Tristan Morton, of Augusta Troop #603, moves across terrain and trails as part of his Orienteering Requirement for the First Class Rank at Augusta’s Viles Arboretum. Working over a mile, he navigates to landmarks and cross-country, Tristan shoots a back azimuth to verify his position after boxing around Viles Pond. After verifying his position, he is ready to navigate to his next objective.
Scouts need skills like map reading, terrain identification, and compass work to be at home in Maine’s woods. Since ancient times, rough maps of the Earth and simple compasses have guided explorers, warriors, and pioneers like Lewis and Clark, Marco Polo, Christopher Columbus, and Amelia Earhart. The skill of learning to understand a map and compass are vital to anyone who spends time outdoors and is an integral part of Scouting itself.

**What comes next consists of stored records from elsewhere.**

Relaxed structures: Ga4As3Sb

One point defect at a time was put into Ga4As3Sb: Sb vacancy; As-on-Sb antisite. The perfect cell has 32 atoms. Its lattice was held, and the atoms relaxed.

Ga4As3Sb (R3m), relaxed in PBE (GPAW):
{"group": "R3m", "cell": {"a": 4.163, "c": 40.747}, "sites": [["As", "3a", 0, 0, 0.1898], ["As", "3a", 0, 0, 0.6851], ["As", "3a", 0, 0, 0.9375], ["Ga", "3a", 0, 0, 0.2512], ["Ga", "3a", 0, 0, 0.5035], ["Ga", "3a", 0, 0, 0.7463], ["Ga", "3a", 0, 0, 0.9989], ["Sb", "3a", 0, 0, 0.4377]]}

Ga4As3Sb (R3m), relaxed in TPSS (VASP):
{"group": "R3m", "cell": {"a": 4.128, "c": 40.398}, "sites": [["As", "3a", 0, 0, 0.0625], ["As", "3a", 0, 0, 0.3149], ["As", "3a", 0, 0, 0.8101], ["Ga", "3a", 0, 0, 0.0011], ["Ga", "3a", 0, 0, 0.2539], ["Ga", "3a", 0, 0, 0.4964], ["Ga", "3a", 0, 0, 0.7487], ["Sb", "3a", 0, 0, 0.5624]]}

A neutral Sb vacancy in Ga4As3Sb (R3m), 32-atom cell, spin-polarized, relaxed in PBE (GPAW):
31
Lattice="8.3257 0 0 4.1629 -7.2103 0 0 -4.8069 -13.5822" pbc="T T T"
Ga 4.195 -4.827 -13.555
As 6.227 -10.807 -12.885
As 10.425 -10.785 -12.757
As 4.144 -7.243 -12.757
As 8.324 -7.211 -12.82
Ga 2.289 -3.726 -10.433
Ga 8.162 -7.117 -10.305
Ga 10.892 -10.482 -10.221
Ga 4.115 -7.799 -10.221
Sb 6.018 -5.88 -9.487
Sb 8.422 -9.567 -9.394
Sb 2.088 -6.117 -9.395
Ga 6.19 -5.979 -6.829
Ga 2.096 -5.959 -6.729
Ga 4.126 -2.443 -6.729
Ga 8.302 -2.391 -6.273
As 6.262 -8.363 -5.896
As 10.338 -8.373 -5.886
As 4.159 -4.806 -5.863
As 8.291 -4.848 -5.896
Ga 4.142 -4.796 -3.36
Ga 8.307 -4.808 -3.355
Ga 2.072 -1.187 -3.355
Ga 6.234 -1.197 -3.353
As 4.15 -7.2 -2.561
As 2.059 -3.594 -2.573
As 6.228 -3.601 -2.561
As 8.323 -7.21 -2.532
Ga 2.089 -3.611 -0.063
Ga 12.44 -7.22 -0.047
Ga 6.227 -3.561 -0.047

A neutral As-on-Sb antisite in Ga4As3Sb (R3m), 32-atom cell, relaxed in PBE (GPAW):
{"group": "R3m", "cell": {"a": 8.326, "c": 40.747}, "sites": [["As", "3a", 0, 0, 0.1851], ["As", "3a", 0, 0, 0.4377], ["As", "3a", 0, 0, 0.6896], ["As", "3a", 0, 0, 0.9373], ["As", "9b", 0.0002, 0.5001, 0.4374], ["As", "9b", 0.0022, 0.5011, 0.6891], ["As", "9b", 0.1679, 0.3357, 0.5193], ["Ga", "3a", 0, 0, 0.0005], ["Ga", "3a", 0, 0, 0.2463], ["Ga", "3a", 0, 0, 0.4999], ["Ga", "3a", 0, 0, 0.751], ["Ga", "9b", 0.0005, 0.5002, 0.4989], ["Ga", "9b", 0.0009, 0.5004, 0.0033], ["Ga", "9b", 0.001, 0.5005, 0.7509], ["Ga", "9b", 0.173, 0.346, 0.5809], ["Sb", "9b", 0.1667, 0.3335, 0.271]]}

A neutral As-on-Sb antisite in Ga4As3Sb (R3m), 32-atom cell, relaxed in TPSS (VASP):
{"group": "R3m", "cell": {"a": 8.256, "c": 40.398}, "sites": [["As", "3a", 0, 0, 0.1852], ["As", "3a", 0, 0, 0.4376], ["As", "3a", 0, 0, 0.6897], ["As", "3a", 0, 0, 0.9372], ["As", "9b", 0.0002, 0.5001, 0.4375], ["As", "9b", 0.0022, 0.5011, 0.6892], ["As", "9b", 0.1679, 0.3358, 0.5192], ["Ga", "3a", 0, 0, 0.0004], ["Ga", "3a", 0, 0, 0.2462], ["Ga", "3a", 0, 0, 0.4998], ["Ga", "3a", 0, 0, 0.7511], ["Ga", "9b", 0.0004, 0.5002, 0.499], ["Ga", "9b", 0.0009, 0.5005, 0.0034], ["Ga", "9b", 0.0013, 0.5006, 0.751], ["Ga", "9b", 0.1734, 0.3467, 0.5807], ["Sb", "9b", 0.1668, 0.3337, 0.2709]]}

O 5.822 1.485 9.153
Si 4.479 6.776 9.158
Si 7.883 7.977 9.247
O 5.049 5.306 9.559
Si 1.374 6.305 9.617
Si 7.311 2.042 9.651
O 2.913 6.769 9.683
O 6.905 3.669 9.83
O 3.462 1.31 10.241
O 5.093 7.975 10.189
O 1.318 4.838 10.373
O 0.408 1.571 10.544
O 0.329 7.127 10.558
O 8.294 8.036 10.816
O 7.533 1.304 11.024
Y 4.905 3.684 11.074
Si 9.46 7.106 11.511
Si 4.926 8.393 11.732
Si 3.497 0.764 11.831
O 3.982 9.744 11.822
Si 1.657 4.695 11.966
O 8.882 5.679 11.977
Si 0.65 1.776 12.123
O 3.259 4.627 12.113
Be 8.221 1.472 12.296
O 1.985 0.89 12.442
O 5.722 4.999 12.437
O 0.963 3.316 12.475
O 4.498 1.812 12.589
O 4.181 7.244 12.586
O 6.278 8.761 12.602
O 9.742 1.37 12.851
Be 4.309 5.64 12.929
O 9.992 7.881 12.868
O 1.214 5.885 12.967
O 7.399 2.207 13.387
Y 7.604 4.628 13.431
Si 0.699 7.22 13.723
O 1.779 8.365 14.103
Si 6.613 9.308 14.122
O 7.993 10.118 14.29
Hf 5.563 1.798 14.483
O 3.906 5.697 14.541
O 5.301 10.254 14.463
O 5.865 3.781 14.741
Y 3.973 7.906 14.709
Hf 8.83 1.477 14.854
O 9.239 3.54 15.012
O 7.899 5.898 15.244
O 0.161 6.756 15.214
O 6.349 8.066 15.185
O 0.017 0.907 15.73
O 4.116 2.282 15.895
O 7.085 1.66 15.958
Hf 4.529 4.461 15.956
Hf 9.654 5.228 16.018
Y 0.891 9.359 15.997
O 2.799 8.463 16.495
Hf 6.824 6.781 16.773
O 4.628 6.799 16.867
O 6.11 4.903 17.246
O 2.037 0.373 17.489
O 5.267 0.231 17.634
O 8.747 0.266 17.605
O 0.027 4.127 17.584
O 8.661 6.101 17.634
Si 3.242 7.331 17.572
O 2.143 6.179 17.675
Y 0.05 1.774 17.846
O 3.676 3.928 17.767
Hf 3.655 1.758 17.893
Hf 7.09 1.38 17.961
O 0.421 8.7 18.087
O 6.806 8.22 18.295
O 8.443 2.805 18.558
O 5.479 2.497 18.812
O 1.922 2.602 18.782
O 3.552 8.246 18.915
Hf 1.895 4.617 18.959
Y 8.911 9.213 19.029
Hf 5.329 4.44 19.136
Hf 8.928 4.672 19.1
Hf 5.352 9.452 19.128
Hf 1.839 9.705 19.135
O 7.036 0.101 19.641
O 3.635 0.304 19.629
O 0.182 0.288 19.659
O 3.669 5.43 19.73
O 7.089 5.365 19.684
O 0.162 5.471 19.736
O 1.878 4.275 21.305
O 5.377 4.274 21.304
O 8.872 4.276 21.307
O 1.888 9.525 21.301
O 5.389 9.524 21.306
O 8.883 9.527 21.302
O 1.88 1.554 21.495
O 5.382 1.553 21.502
O 8.881 1.557 21.498
O 1.882 6.803 21.499
O 5.384 6.804 21.501
O 8.883 6.804 21.5
Hf 0.131 0.441 21.78
Hf 3.631 0.44 21.785
Hf 7.132 0.44 21.788
Hf 0.131 5.69 21.788
Hf 3.632 5.69 21.786
Hf 7.131 5.689 21.789
Hf 1.878 3.026 22.888
Hf 5.378 3.028 22.89
Hf 8.878 3.026 22.892
Hf 1.885 8.278 22.887
Hf 5.386 8.277 22.891
Hf 8.885 8.277 22.888
O 0.13 1.879 23.312
O 3.626 1.882 23.311
O 7.13 1.879 23.316
O 0.123 4.322 23.261
O 3.627 4.325 23.262
O 7.121 4.322 23.265
O 0.135 7.131 23.315
O 3.633 7.134 23.311
O 7.136 7.13 23.316
O 0.134 9.573 23.254
O 3.636 9.576 23.262
O 7.137 9.573 23.264

A slab (Be2Hf24O107Si24Y6), relaxed in r2SCAN:
163
Lattice="10.5 0 0 0 10.5 0 0 0 29" pbc="T T F"
O 6.951 3.549 5.288
O 6.337 0.711 5.357
O 8.089 6.135 5.613
O 4.456 2.57 5.658
O 9.718 8.455 5.67
Si 6.037 2.273 5.799
O 7.079 8.586 5.84
O 1.895 8.942 5.822
O 0.237 0.528 5.965
Si 8.378 7.651 6.205
O 2.039 2.406 6.295
Si 7.242 4.876 6.26
O 3.613 6.975 6.349
Si 0.393 9.435 6.263
O 4.548 9.423 6.329
Si 6.135 9.835 6.279
O 5.799 5.492 6.654
Si 3.227 8.515 6.677
O 9.952 2.892 6.786
Si 0.662 1.818 6.871
Si 3.451 2.865 6.914
O 3.433 4.455 7.196
Si 4.321 5.8 7.22
O 6.229 2.314 7.397
O 8.01 4.345 7.605
O 8.595 7.397 7.793
O 6.647 10.227 7.776
O 0.296 9.447 7.877
Si 8.977 3.139 8.068
O 3.767 2.085 8.331
O 2.76 8.645 8.251
Si 6.831 1.205 8.397
O 0.946 1.65 8.481
O 8.358 1.677 8.499
O 4.397 6.359 8.716
Si 1.286 8.733 8.938
O 0.512 7.299 9.115
Si 9.313 7.276 9.25
O 9.79 3.408 9.485
O 5.936 1.381 9.71
Si 4.442 2.015 9.792
Si 0.618 2.453 9.818
O 8.71 5.983 9.96
O 8.695 8.61 10.023
O 5.978 8.142 10.073
Si 4.85 6.956 10.166
O 1.706 3.573 10.256
O 1.583 9.234 10.461
O 3.559 0.91 10.555
O 4.572 3.349 10.677
O 3.466 7.442 10.803
Si 7.314 8.701 10.882
O 0.458 1.436 11.059
O 5.384 5.731 11.137
Y 8.527 4.525 11.42
O 7.186 10.229 11.464
Si 1.553 4.453 11.619
Si 2.468 8.419 11.615
O 7.562 2.478 11.684
O 0.332 5.478 11.666
Si 4.592 4.487 11.855
Si 3.755 0.54 12.108
O 3.015 4.872 12.104
O 7.397 7.689 12.103
Si 6.94 1.118 12.286
O 3.501 9.485 12.345
O 5.213 1.116 12.628
Si 0.983 1.576 12.602
O 0.933 3.269 12.725
O 1.603 7.687 12.71
O 2.566 1.334 12.887
Be 0.508 6.597 12.944
O 5.257 4.055 13.262
O 7.987 5.44 13.316
Si 8.106 7.082 13.4
O 9.685 7.481 13.449
O 0.033 0.897 13.649
O 7.333 1.153 13.887
Be 0.53 3.985 14.03
O 0.722 5.462 14.15
Y 5.63 2.469 14.678
O 7.296 7.567 14.691
Y 9.136 1.587 15.148
O 10.497 3.354 15.285
Y 10.222 8.285 15.439
Y 6.664 5.691 15.481
O 7.463 3.244 15.966
O 9.164 10.11 16.034
O 4.055 2.486 16.121
Hf 0.284 5.25 16.13
O 4.749 6.094 16.122
O 9.115 6.438 16.152
O 1.295 6.94 16.281
Y 3.229 6.514 17.473
O 1.723 4.629 17.564
O 9.564 1.694 17.677
Hf 3.116 3.051 17.725
O 7.129 1.23 17.79
O 1.788 1.391 17.783
O 7.117 5.21 17.804
O 9.942 8.381 17.805
Hf 8.179 3.205 17.92
O 9.649 4.759 17.887
O 7.41 8.415 17.887
O 2.334 8.667 17.919
Hf 8.678 10.166 17.961
Hf 8.656 6.724 18.156
Hf 3.089 10.432 18.328
O 4.26 4.474 18.509
O 4.965 9.903 18.817
O 4.159 1.737 18.88
O 4.857 6.944 19.082
Hf 0.826 8.331 19.334
Hf 5.994 1.232 19.383
Hf 0.427 1.61 19.371
Hf 0.611 4.832 19.432
Hf 5.841 5.169 19.366
Hf 6.135 8.399 19.416
O 10.089 10.244 19.432
O 6.888 3.186 19.613
O 10.031 6.645 19.607
O 1.905 3.178 19.814
O 9.78 3.203 19.754
O 1.993 6.607 19.781
O 7.329 6.686 19.905
O 2.074 10.207 19.939
O 7.312 10.172 19.905
O 0.836 1.427 21.512
O 6.085 1.428 21.519
O 0.836 4.928 21.514
O 6.085 4.927 21.52
O 0.837 8.427 21.515
O 6.086 8.427 21.519
O 3.363 1.423 21.714
O 8.611 1.423 21.715
O 3.363 4.923 21.713
O 8.612 4.924 21.714
O 3.364 8.423 21.711
O 8.614 8.422 21.715
Hf 2.251 3.173 21.997
Hf 7.5 3.173 22.003
Hf 2.251 6.673 21.997
Hf 7.5 6.673 22.003
Hf 2.251 10.173 21.998
Hf 7.5 10.172 22.004
Hf 4.836 1.421 23.104
Hf 10.088 1.422 23.098
Hf 4.835 4.922 23.103
Hf 10.087 4.922 23.099
Hf 4.836 8.421 23.102
Hf 10.088 8.421 23.101
O 0.883 3.174 23.47
O 3.691 3.174 23.525
O 6.132 3.175 23.477
O 8.943 3.173 23.525
O 0.884 6.675 23.471
O 3.69 6.672 23.524
O 6.131 6.676 23.477
O 8.943 6.672 23.528
O 0.883 10.176 23.471
O 3.691 10.172 23.526
O 6.132 10.175 23.476
O 8.943 10.172 23.526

The World Crest is a Scout emblem that has been worn by an estimated 250 million Scouts worldwide since the Scouting movement was founded in 1907 by Lord Robert Baden-Powell. He later explained the significance of the World Crest, “Our badge we took from the ‘North Point’ used on maps for orienteering.” His wife, Lady Baden-Powell, added, “It shows the true way to go.” The emblem’s symbolism helps to remind Scouts to be as true and reliable as a compass in keeping to their Scouting ideals and showing others the way. It is hard to show others the way if you are not familiar with map and compass skills, and so all Scouting programs teach Scouts orienteering.